Source code for simvx.graphics.renderer.irradiance_volume_pass

"""Irradiance-volume capture: desktop (Vulkan) backend for ``IrradianceVolume3D``.

Bakes a grid of diffuse-GI probes (design D10/RM-E9). Per budgeted probe it
renders a small radiance cubemap from the probe position (reusing the
reflection-probe face-render machinery: ``_FaceCamera`` + a
``GameViewportRenderer`` face target + a source cube), then dispatches the
``irradiance_sh_reduce.comp`` compute to project that cube onto SH-L1 and write
the 12 coefficients into the volume SSBO (forward set0 binding 18) at the probe's
slice. The uber shader trilinearly blends the 8 surrounding probes and evaluates
their SH per fragment normal (``irradiance_volume_diffuse`` in cube_textured.frag),
so a dynamic object inside the box picks up soft coloured indirect light.

All work records into the PRIMARY frame command buffer (the ``cmd`` from the
app's ``pre_render`` hook), exactly like :class:`ReflectionProbePass`: face
renders, the SH-reduce dispatch, and the write->read barrier are inline, so the
main pass later in the same cmd reads this frame's freshly-baked SH with no queue
stall. ``update_budget`` probes bake per frame so a large grid amortises.

Zero-cost when unused: the pass is lazily created the first frame a volume is
present, and the uber's ``irradiance_volume_enabled`` gate stays 0 (SSBO never
read) otherwise, so a scene with no volume is byte-identical.
"""

from __future__ import annotations

import logging
from typing import Any

import numpy as np
import vulkan as vk

from ..gpu.descriptors import (
    DescriptorWriteBatch,
    allocate_descriptor_set,
    create_descriptor_set_layout,
    create_pool_for_types,
)
from ..gpu.pipeline_compute import create_compute_pipeline
from .buffer_manager import (
    IRRADIANCE_VOLUME_BUFFER_SIZE,
    IRRADIANCE_VOLUME_HEADER_SIZE,
)

• _ASSIGNMENT_: Decide whether each statement agrees with the source code for the irradiance-volume pass, answering yes or no and quoting the words that settle it: (a) The compute step writes 16 coefficients into the volume SSBO. (b) The uber shader blends the 8 surrounding probes trilinearly. (c) The pass is created at startup, even when no volume is present.

• _RAW DATA_:
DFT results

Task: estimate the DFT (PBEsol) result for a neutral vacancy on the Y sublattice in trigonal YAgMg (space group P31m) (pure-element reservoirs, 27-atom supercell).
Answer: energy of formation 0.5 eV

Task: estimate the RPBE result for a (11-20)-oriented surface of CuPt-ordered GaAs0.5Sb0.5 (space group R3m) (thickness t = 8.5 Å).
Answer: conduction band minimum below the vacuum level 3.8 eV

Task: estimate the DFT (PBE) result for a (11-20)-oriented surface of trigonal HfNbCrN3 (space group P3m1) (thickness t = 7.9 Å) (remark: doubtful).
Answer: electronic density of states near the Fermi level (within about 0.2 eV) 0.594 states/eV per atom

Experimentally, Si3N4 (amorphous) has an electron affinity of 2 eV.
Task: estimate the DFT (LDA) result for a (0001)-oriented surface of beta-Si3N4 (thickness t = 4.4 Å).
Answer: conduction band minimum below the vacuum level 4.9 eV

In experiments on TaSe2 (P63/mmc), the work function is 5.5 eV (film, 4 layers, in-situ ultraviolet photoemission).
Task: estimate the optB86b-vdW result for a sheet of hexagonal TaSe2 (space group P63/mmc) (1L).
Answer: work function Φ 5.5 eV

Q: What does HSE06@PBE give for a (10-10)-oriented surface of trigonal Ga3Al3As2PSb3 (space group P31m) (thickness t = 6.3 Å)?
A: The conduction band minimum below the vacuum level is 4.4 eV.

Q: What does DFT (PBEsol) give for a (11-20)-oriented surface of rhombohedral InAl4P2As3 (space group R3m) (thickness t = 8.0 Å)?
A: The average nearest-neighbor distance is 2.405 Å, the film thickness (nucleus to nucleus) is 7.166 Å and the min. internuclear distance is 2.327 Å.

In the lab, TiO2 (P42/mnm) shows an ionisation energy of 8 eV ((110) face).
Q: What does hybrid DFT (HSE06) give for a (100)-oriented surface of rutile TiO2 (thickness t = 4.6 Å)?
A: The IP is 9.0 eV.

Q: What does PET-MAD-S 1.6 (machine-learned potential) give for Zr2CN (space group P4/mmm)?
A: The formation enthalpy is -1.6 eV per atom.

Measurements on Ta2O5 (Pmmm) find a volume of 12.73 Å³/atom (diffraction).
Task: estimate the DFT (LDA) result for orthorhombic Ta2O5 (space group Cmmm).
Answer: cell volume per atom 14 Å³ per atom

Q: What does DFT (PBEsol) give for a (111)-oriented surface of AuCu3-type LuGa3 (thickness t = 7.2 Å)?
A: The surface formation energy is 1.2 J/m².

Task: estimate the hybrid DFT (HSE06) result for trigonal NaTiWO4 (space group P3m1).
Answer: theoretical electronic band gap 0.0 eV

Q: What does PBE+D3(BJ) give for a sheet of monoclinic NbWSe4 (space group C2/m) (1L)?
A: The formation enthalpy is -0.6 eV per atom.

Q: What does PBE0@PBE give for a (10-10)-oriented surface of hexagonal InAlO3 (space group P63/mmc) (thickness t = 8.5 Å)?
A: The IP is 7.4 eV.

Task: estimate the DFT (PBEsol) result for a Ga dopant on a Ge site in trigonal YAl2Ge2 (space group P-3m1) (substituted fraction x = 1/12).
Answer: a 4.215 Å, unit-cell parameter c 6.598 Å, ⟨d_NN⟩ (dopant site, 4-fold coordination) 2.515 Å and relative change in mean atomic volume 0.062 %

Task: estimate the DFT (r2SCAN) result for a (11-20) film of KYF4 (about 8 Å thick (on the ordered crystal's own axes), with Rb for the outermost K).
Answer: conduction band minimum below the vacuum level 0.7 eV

• _ANSWER TO THIS PROBLEM_: (a) No: "the 12 coefficients into the volume SSBO". (b) Yes: "The uber shader trilinearly blends the 8 surrounding probes". (c) No: "the pass is lazily created the first frame a volume is".